● **Work instruction**: Every line in the data must be transcribed exactly.

● **Recorded information**:
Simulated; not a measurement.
{"formula": "CoO2", "space_group": "C2/m", "property": "altermagnetism and spin splitting", "method": {"name": "r²SCAN+U+rVV10 (U = 2.3 eV on Co)", "program": "dft", "known_error": "Its classing of a given order agreed with a second analysis for all 137 antiferromagnets in our tests, so it is as sure as the calculated order and structure."}, "notes": ["These values belong to the calculated collinear order, which may well not be the real one, and another order would have others.", "The remaining notes are on the crystal's structure and ground state.", "In our tests on oxides, the gap in r²SCAN with a U missed measured ones by 0.5 eV on average, and was about as often too wide as too narrow.", "r²SCAN+U+rVV10 can choose the wrong magnetic order, or give one to a crystal that really has none.", "With a U, an order of the d orbitals can distort a crystal far more than it really does."], "caution": "The crystal's structure or ground state is in some doubt; see the notes after the results.", "values": {"is_altermagnet": false, "largest_spin_moment_within_a_sphere_μB": 1.04, "best_other_order_less_best_altermagnet_meV_per_magnetic_atom": -18}, "structure": {"cell": {"a": 4.896, "b": 2.781, "c": 8.855, "beta": 101.05}, "sites": [["Co", "2a", 0, 0, 0], ["Co", "2d", 0, 0.5, 0.5], ["O", "4i", 0.1302, 0, 0.3929], ["O", "4i", 0.2955, 0, 0.8929]], "relaxed_in": "r²SCAN+U+rVV10 (U = 2.3 eV on Co)", "starting_structure": "a calculated one from the Materials Project"}, "ground_state": {"method": "r²SCAN+U+rVV10", "program": "dft", "energy_above_hull_meV_per_atom": 200, "magnetic_order": "antiferromagnetic"}, "notes_on_the_results": {"notes": ["In the calculated order, spins are parallel out to 2.78 Å, and opposed in all of the Co1–Co1 pairs at 2.82 Å and in all of the Co2–Co2 pairs at 2.82 Å. An element's sites are numbered as they come in the structure. The real crystal's pattern can be another.", "It isn't an altermagnet, since a translation takes one spin's atoms to the other's, which makes the two spins' bands the same at every k-point. Of the orders that were searched, the best altermagnet lies 18 meV per Co higher. That compares the best order of each sort on the structure and k-points of the search's rougher runs, and so leaves out what each gains by relaxing.", "The remaining notes are on the crystal's structure and ground state.", "The crystal's structure is within 0.1 Å of space group R-3m.", "The crystal's relaxation began in space group C2/c with 6 atoms in the primitive cell, and didn't keep that symmetry.", "Another structure of this formula, one from our own calculations in space group Pnnm, lies 85 meV per atom below the crystal.", "Another structure of this formula, in space group C2/m, lies 52 meV per atom below the crystal."]}}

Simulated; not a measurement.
{"formula": "Pb(HF2)2", "space_group": "Fddd", "property": "orbital make-up of the electronic states", "method": {"name": "r²SCAN, with Löwdin's projections of the states", "program": "our DFT code", "known_error": "In our tests on 61 crystals, our DFT code and VASP agreed within 0.05 eV on a centre and 1 point on a share nine times in ten, but another choice of orbitals often changes a share by 10 to 60% of itself, and typically moves a centre by 0.1 eV, or by 0.3 for an early metal's d and 0.7 for a metal's p."}, "notes": ["Our DFT code projects the states on free atoms' orbitals, made orthogonal by Löwdin's method, and our own script averages over energy, so counts and shares are approximate.", "A shell's centre is the mean energy of the middle 80% of its filled states, over all its element's atoms, and its marks are the means around their 10% and 90% points. Its count includes its share of the bonds, so a formally empty shell has one too.", "What a shell has below the lowest energy that is counted, as in the 2s bands of N, O and F, is left out, so its count can be short.", "Energies are from the valence-band top, and states are counted down to −12 eV, or −17 for Pb 6s. A shell may have gaps between its marks, so its centre is a mean and needn't be a level. Weight in a distant band can pull a mark far out, and the centre too.", "The shares of the highest filled and the lowest empty state are means over any states that are degenerate with them. Those within 0.3 eV can differ, since a flatter band nearby can outweigh that state.", "The rest of the states lies in shells that aren't named, such as most elements' outer s, or in no orbital, as between the atoms.", "These states are calculated without spin–orbit coupling, which would split Pb 6p.", "The remaining notes are on the crystal's structure and ground state.", "Without spin–orbit coupling, the gap in r²SCAN of a halide of Tl or Pb is typically about 10% too narrow.", "With spin–orbit coupling a gap in r²SCAN is usually too narrow, so it needn't be nearer the real one than the gap without."], "structure": {"origin_choice": 2, "cell": {"a": 5.745, "b": 10.953, "c": 11.526}, "sites": [["Pb", "8a", 0.125, 0.125, 0.125], ["H", "16g", 0.125, 0.125, 0.5017], ["F", "32h", 0.0269, 0.3084, 0.9965]], "relaxed_in": "r²SCAN", "starting_structure": "a calculated one, made by putting other elements into a structure from the Materials Project or the Crystallography Open Database and relaxing it with the learned potential PET-OMat"}, "values": {"filled_shells": {"Pb 6s": {"electrons_per_atom": 1.9, "centre_eV": -4.03, "lower_mark_eV": -7.2, "upper_mark_eV": -0.3}, "Pb 6p": {"electrons_per_atom": 0.6, "centre_eV": -3.5, "lower_mark_eV": -6.2, "upper_mark_eV": -2.6}, "H 1s": {"electrons_per_atom": 0.3, "centre_eV": -6.61, "lower_mark_eV": -7.3, "upper_mark_eV": -5.3}, "F 2p": {"electrons_per_atom": 5.6, "centre_eV": -2.92, "lower_mark_eV": -6.3, "upper_mark_eV": -1.8}}, "shares_within_0.3_eV_of_the_valence_band_top_percent": {"F 2p": 60, "Pb 6s": 39, "the rest": 1}, "shares_within_0.3_eV_of_the_conduction_band_bottom_percent": {"Pb 6p": 79, "F 2p": 6, "H 1s": 4, "the rest": 10}, "shares_of_the_highest_filled_state_percent": {"F 2p": 59, "Pb 6s": 40, "the rest": 1}, "shares_of_the_lowest_empty_state_percent": {"Pb 6p": 80, "F 2p": 5, "H 1s": 4, "the rest": 11}}, "ground_state": {"method": "r²SCAN", "program": "our DFT code", "energy_above_hull_meV_per_atom": 0, "magnetic_order": "none"}, "run_times": {"this_property": ["Our DFT code, r²SCAN single point with density of states (14 atoms, 6×6×6 k-mesh, 12×12×12 k-mesh for the density of states): 37 s on 16 vCPUs (Intel Xeon)."]}}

● **Answer below**:
Simulated; not a measurement.
{"formula": "CoO2", "space_group": "C2/m", "property": "altermagnetism and spin splitting", "method": {"name": "r²SCAN+U+rVV10 (U = 2.3 eV on Co)", "program": "dft", "known_error": "Its classing of a given order agreed with a second analysis for all 137 antiferromagnets in our tests, so it is as sure as the calculated order and structure."}, "notes": ["These values belong to the calculated collinear order, which may well not be the real one, and another order would have others.", "The remaining notes are on the crystal's structure and ground state.", "In our tests on oxides, the gap in r²SCAN with a U missed measured ones by 0.5 eV on average, and was about as often too wide as too narrow.", "r²SCAN+U+rVV10 can choose the wrong magnetic order, or give one to a crystal that really has none.", "With a U, an order of the d orbitals can distort a crystal far more than it really does."], "caution": "The crystal's structure or ground state is in some doubt; see the notes after the results.", "values": {"is_altermagnet": false, "largest_spin_moment_within_a_sphere_μB": 1.04, "best_other_order_less_best_altermagnet_meV_per_magnetic_atom": -18}, "structure": {"cell": {"a": 4.896, "b": 2.781, "c": 8.855, "beta": 101.05}, "sites": [["Co", "2a", 0, 0, 0], ["Co", "2d", 0, 0.5, 0.5], ["O", "4i", 0.1302, 0, 0.3929], ["O", "4i", 0.2955, 0, 0.8929]], "relaxed_in": "r²SCAN+U+rVV10 (U = 2.3 eV on Co)", "starting_structure": "a calculated one from the Materials Project"}, "ground_state": {"method": "r²SCAN+U+rVV10", "program": "dft", "energy_above_hull_meV_per_atom": 200, "magnetic_order": "antiferromagnetic"}, "notes_on_the_results": {"notes": ["In the calculated order, spins are parallel out to 2.78 Å, and opposed in all of the Co1–Co1 pairs at 2.82 Å and in all of the Co2–Co2 pairs at 2.82 Å. An element's sites are numbered as they come in the structure. The real crystal's pattern can be another.", "It isn't an altermagnet, since a translation takes one spin's atoms to the other's, which makes the two spins' bands the same at every k-point. Of the orders that were searched, the best altermagnet lies 18 meV per Co higher. That compares the best order of each sort on the structure and k-points of the search's rougher runs, and so leaves out what each gains by relaxing.", "The remaining notes are on the crystal's structure and ground state.", "The crystal's structure is within 0.1 Å of space group R-3m.", "The crystal's relaxation began in space group C2/c with 6 atoms in the primitive cell, and didn't keep that symmetry.", "Another structure of this formula, one from our own calculations in space group Pnnm, lies 85 meV per atom below the crystal.", "Another structure of this formula, in space group C2/m, lies 52 meV per atom below the crystal."]}}

Simulated; not a measurement.
{"formula": "Pb(HF2)2", "space_group": "Fddd", "property": "orbital make-up of the electronic states", "method": {"name": "r²SCAN, with Löwdin's projections of the states", "program": "our DFT code", "known_error": "In our tests on 61 crystals, our DFT code and VASP agreed within 0.05 eV on a centre and 1 point on a share nine times in ten, but another choice of orbitals often changes a share by 10 to 60% of itself, and typically moves a centre by 0.1 eV, or by 0.3 for an early metal's d and 0.7 for a metal's p."}, "notes": ["Our DFT code projects the states on free atoms' orbitals, made orthogonal by Löwdin's method, and our own script averages over energy, so counts and shares are approximate.", "A shell's centre is the mean energy of the middle 80% of its filled states, over all its element's atoms, and its marks are the means around their 10% and 90% points. Its count includes its share of the bonds, so a formally empty shell has one too.", "What a shell has below the lowest energy that is counted, as in the 2s bands of N, O and F, is left out, so its count can be short.", "Energies are from the valence-band top, and states are counted down to −12 eV, or −17 for Pb 6s. A shell may have gaps between its marks, so its centre is a mean and needn't be a level. Weight in a distant band can pull a mark far out, and the centre too.", "The shares of the highest filled and the lowest empty state are means over any states that are degenerate with them. Those within 0.3 eV can differ, since a flatter band nearby can outweigh that state.", "The rest of the states lies in shells that aren't named, such as most elements' outer s, or in no orbital, as between the atoms.", "These states are calculated without spin–orbit coupling, which would split Pb 6p.", "The remaining notes are on the crystal's structure and ground state.", "Without spin–orbit coupling, the gap in r²SCAN of a halide of Tl or Pb is typically about 10% too narrow.", "With spin–orbit coupling a gap in r²SCAN is usually too narrow, so it needn't be nearer the real one than the gap without."], "structure": {"origin_choice": 2, "cell": {"a": 5.745, "b": 10.953, "c": 11.526}, "sites": [["Pb", "8a", 0.125, 0.125, 0.125], ["H", "16g", 0.125, 0.125, 0.5017], ["F", "32h", 0.0269, 0.3084, 0.9965]], "relaxed_in": "r²SCAN", "starting_structure": "a calculated one, made by putting other elements into a structure from the Materials Project or the Crystallography Open Database and relaxing it with the learned potential PET-OMat"}, "values": {"filled_shells": {"Pb 6s": {"electrons_per_atom": 1.9, "centre_eV": -4.03, "lower_mark_eV": -7.2, "upper_mark_eV": -0.3}, "Pb 6p": {"electrons_per_atom": 0.6, "centre_eV": -3.5, "lower_mark_eV": -6.2, "upper_mark_eV": -2.6}, "H 1s": {"electrons_per_atom": 0.3, "centre_eV": -6.61, "lower_mark_eV": -7.3, "upper_mark_eV": -5.3}, "F 2p": {"electrons_per_atom": 5.6, "centre_eV": -2.92, "lower_mark_eV": -6.3, "upper_mark_eV": -1.8}}, "shares_within_0.3_eV_of_the_valence_band_top_percent": {"F 2p": 60, "Pb 6s": 39, "the rest": 1}, "shares_within_0.3_eV_of_the_conduction_band_bottom_percent": {"Pb 6p": 79, "F 2p": 6, "H 1s": 4, "the rest": 10}, "shares_of_the_highest_filled_state_percent": {"F 2p": 59, "Pb 6s": 40, "the rest": 1}, "shares_of_the_lowest_empty_state_percent": {"Pb 6p": 80, "F 2p": 5, "H 1s": 4, "the rest": 11}}, "ground_state": {"method": "r²SCAN", "program": "our DFT code", "energy_above_hull_meV_per_atom": 0, "magnetic_order": "none"}, "run_times": {"this_property": ["Our DFT code, r²SCAN single point with density of states (14 atoms, 6×6×6 k-mesh, 12×12×12 k-mesh for the density of states): 37 s on 16 vCPUs (Intel Xeon)."]}}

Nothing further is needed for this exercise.